• Task statement
List the names of all the controls that the SCA2 help text explains after the sentence "Here’s what the controls do."

• Text section
== Segment start ==
SCA2 Help

The Sound Change Applier 2 is an updated version of my C program which applies a set of sound changes to a lexicon. You can use it to help work out a reconstruction for actual languages, to create plausible descendants of a conlang, or in fact to make any structured set of lexical changes to a database of words.

This version is written in Javascript, which means it runs in your browser. The advantage is that it supports Unicode, it’ll run on all systems, and you don’t have to mess with ASCII or command lines anymore.

Changes since the old SCA.


Try it out! With the default inputs, hit Apply. You should get an output like this:
As if by magic, a selection of Latin words has turned into Portuguese.

The controls

Here’s what the controls do.

Output format tells how you want each line of the output to look like. The first option just prints each output word; this is good for generating a new list of words (e.g. as input for the next round of changes). The second is suitable for use in a dictionary with the etymology in brackets. The third gives the input and output words in order. (See here for how to add glosses.)

Show differences from last run, if checked, will boldface any changes from the last run when you hit Apply. This can be very useful to see what the effect of a changed rule is. (Try it with the defaults: change [sm]//_# in the first sound change to [m]//_# and hit Apply. You should see several of the words change, now retaining their final s.)

The comparison is very simple-minded; in particular it can’t keep track of added or deleted lines in the lexicon.

Note that if you hit Apply without making any changes, all the bolding is removed (since in fact nothing changed between runs).

Report which rules apply prints a report in the Output section listing every time a rule applies, like this:

u/o/_# applies to districtu at 8
This is useful for understanding why a rule applies (or doesn’t) when you expected the opposite.

Rewrite on output controls whether the rewrite rules should be reversed when writing the output lexicon.
== Segment end ==
• Stored data
== Segment start ==
First-principles data

According to r2SCAN+D3(BJ), P substituting for S (site 3 of 4) in TaNb2WS8 [P-6m2] (1 in 32) (remark: doubtful: the cells may differ in a second way, such as a distortion that only some of them made, so their differences needn't come from the stated change) has a substitution energy of 2.16 eV.

At the PBEsol level, a zinc dopant on a copper site (ZnCu) in intermetallic PdCu4In [F-43m, no. 216] (1-in-16 replacement) shows a substitution energy of -0.34 eV.

At the MACE-MPA-0 (machine-learned potential) level, V substituting for Ti in ZrTiFe2 [P4/mmm] (1 in 8) shows a substitution energy of 0.54 eV.

According to PBEsol, a copper dopant on a manganese site (CuMn) in rubidium manganese iodide RbMnI3 [P63/mmc, no. 194] (1-in-6 replacement) has a substitution energy of 1.07 eV.

According to HSE06, a cobalt dopant on a silver site (CoAg) in Ag3NO3Se [R3c, no. 161] (1-in-12 replacement) has a substitution energy of -0.31 eV.

According to HSE06, Cl substituting for F (site 3 of 3) in Ge2ZrF8 [C2/m] (1 in 32) (remark: doubtful: it includes the strain energy of another functional's geometry) has a substitution energy of 2.19 eV.

According to r2SCAN, Ga substituting for Si in Ca4Al3Si [Pmm2] (1 in 4) has a substitution energy of 0.17 eV.

According to PBEsol, a nitrogen dopant on an oxygen site (NO) (4-fold site) in KAgCO3 [Ibca, no. 73] (1-in-12 replacement) has a substitution energy of 3.89 eV.

According to HSE06, a lithium dopant on a bismuth site (LiBi) in trirutile MgBi2O6 (1-in-8 replacement) (remark: doubtful: it includes the strain energy of another functional's geometry) has a substitution energy of 5.65 eV.

According to r2SCAN, a boron dopant on a gallium site (BGa) (site 5 of 5) in Ga5AlAsSb5 [Pm, no. 6] (1-in-20 replacement) has a substitution energy of 2.30 eV.

According to optB88-vdW, a zirconium dopant on a copper site (ZrCu) (site 2 of 2) in kesterite-type Cu2ZnSnSe4 (1-in-10 replacement) (remark: doubtful) has a substitution energy of -0.94 eV.

At the PBEsol level, a molybdenum dopant on a titanium site (MoTi) in intermetallic Ti3Al [P63/mmc, no. 194] (1-in-18 replacement) shows a substitution energy of 0.19 eV.

According to PBEsol, a barium dopant on a lanthanum site (BaLa) in intermetallic LaGa2Al2 [I4/mmm, no. 139] (1-in-9 replacement) has a substitution energy of 0.72 eV.

According to LDA, Mo substituting for V in NaCaVO4 [Cmcm] (1 in 4) (remark: doubtful: it includes the strain energy of another functional's geometry) has a substitution energy of 3.55 eV.

At the r2SCAN level, an arsenic dopant on a tellurium site (AsTe) in Bi2O2Te [I4/mmm, no. 139] (1-in-5 replacement) shows a substitution energy of 1.64 eV.

According to r2SCAN, Cl substituting for O (next to 3 Cd and 1 Zn) in CdZnO2 [R3m] (1 in 16) has a substitution energy of 1.28 eV.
== Segment end ==
• Output below
The controls are Output format, Show differences from last run, Report which rules apply, and Rewrite on output.